We introduce a test for whether agents’ preferences over network structure are interdependent. Interdependent preferences induce strategic behavior since the optimal set of links directed by agent i will vary with the configuration of links directed by other agents.
Our model also incorporates agent-specific in- and out-degree heterogeneity and homophily on observable agent attributes. This introduces 2N +K2 nuisance parameters (N is number of agents in the network and K the number of possible agent attribute configurations).
Under the null equilibrium is unique, but our hypothesis is nevertheless a composite one as the degree heterogeneity and homophily nuisance parameters may range freely across their parameter space. Under the alternative our model is incomplete; there may be multiple equilibrium network configurations and our test is agnostic about which one is selected.
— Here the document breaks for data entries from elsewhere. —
Computed properties of Ru2CoNi (R-3m)

The starting structure is that of Co (Fm-3m), with 1/2 of the Co replaced by Ru and 1/4 of the Co replaced by Ni in one ordered arrangement.

Method
The geometry is from PBEsol (VASP, 450 eV cutoff) under symmetry constraints. Values from the machine-learned potential MACE-MPA-0 follow a separate relaxation.

Computing times, on virtual CPUs of a shared server
Method | k-points | One run
PBEsol (VASP) | 17×17×17 | 3.5 min on 8 CPUs
MACE-MPA-0 | n/a | under 1 s on 1 CPU
One run is the wall time to compute the 4-atom cell from scratch, at fixed geometry with those k-points, plus any analysis of its bands, orbitals and charges, which differs between methods.

The density of states is a broadened average over interpolated bands, and can be 20% or more from the value at the Fermi level itself. The Fermi velocity is from interpolated bands, which at times puts it 10 to 20% too low. Bulk Ru2CoNi was computed with parallel spins. At its relaxed geometry under PBEsol, one antiparallel start ends about 40 meV per magnetic atom higher, and no other order was tried.

Properties
Property | Method and value
Formation energy (eV/atom) | PBEsol gives 0.173, MACE-MPA-0 gives 0.188
Spin moment per atom (μB) | PBEsol gives 0.23
Volume per atom (Å³) | PBEsol gives 11.97, MACE-MPA-0 gives 12.58
Bulk modulus (GPa) | MACE-MPA-0 gives 243
Density of states at E_F (states/eV per atom) | PBEsol gives 1.29
Mean Fermi velocity (10⁵ m/s) | PBEsol gives 3.5

It has no band gap in PBEsol, and the states at the Fermi level are mainly Ru d, Co d and Ni d.

Stability
At 0 K, MACE-MPA-0 finds no imaginary vibration in a supercell of 64 atoms. In PBEsol it is unstable against its elements.

Structure
data_Ru2CoNi
_symmetry_space_group_name_H-M 'R-3m'
_symmetry_Int_Tables_number 166
_cell_length_a 2.584
_cell_length_b 2.584
_cell_length_c 24.836
_cell_angle_alpha 90
_cell_angle_beta 90
_cell_angle_gamma 120
loop_
_atom_site_label
_atom_site_fract_x
_atom_site_fract_y
_atom_site_fract_z
Co1 0 0 0
Ni1 0 0 0.5
Ru1 0 0 0.251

Motivated by size control, and exploiting the exponential family structure of our model under the null, we restrict ourselves to conditional tests. We characterize the exact null distribution of a family of conditional tests and introduce a novel Markov Chain Monte Carlo (MCMC) algorithm for simulating this distribution.
We also characterize the locally best test. The form of this test depends upon the gradient of the likelihood with respect to the strategic interaction parameter in the neighborhood of the null. Remarkably, this gradient, and consequently the form of the locally best test statistic, does not depend on how an equilibrium is selected. Exploiting this lack of dependence, we outline a feasible version of the locally best test.
We present two illustrative applications. First, we test for whether nations behave strategically when choosing locations for overseas diplomatic missions. Second, we test for whether firms prefer to sell to firms with richer customer bases (i.e., whether firms value “indirect customers”). Some Monte Carlo experiments explore the size and power properties of our test in practice.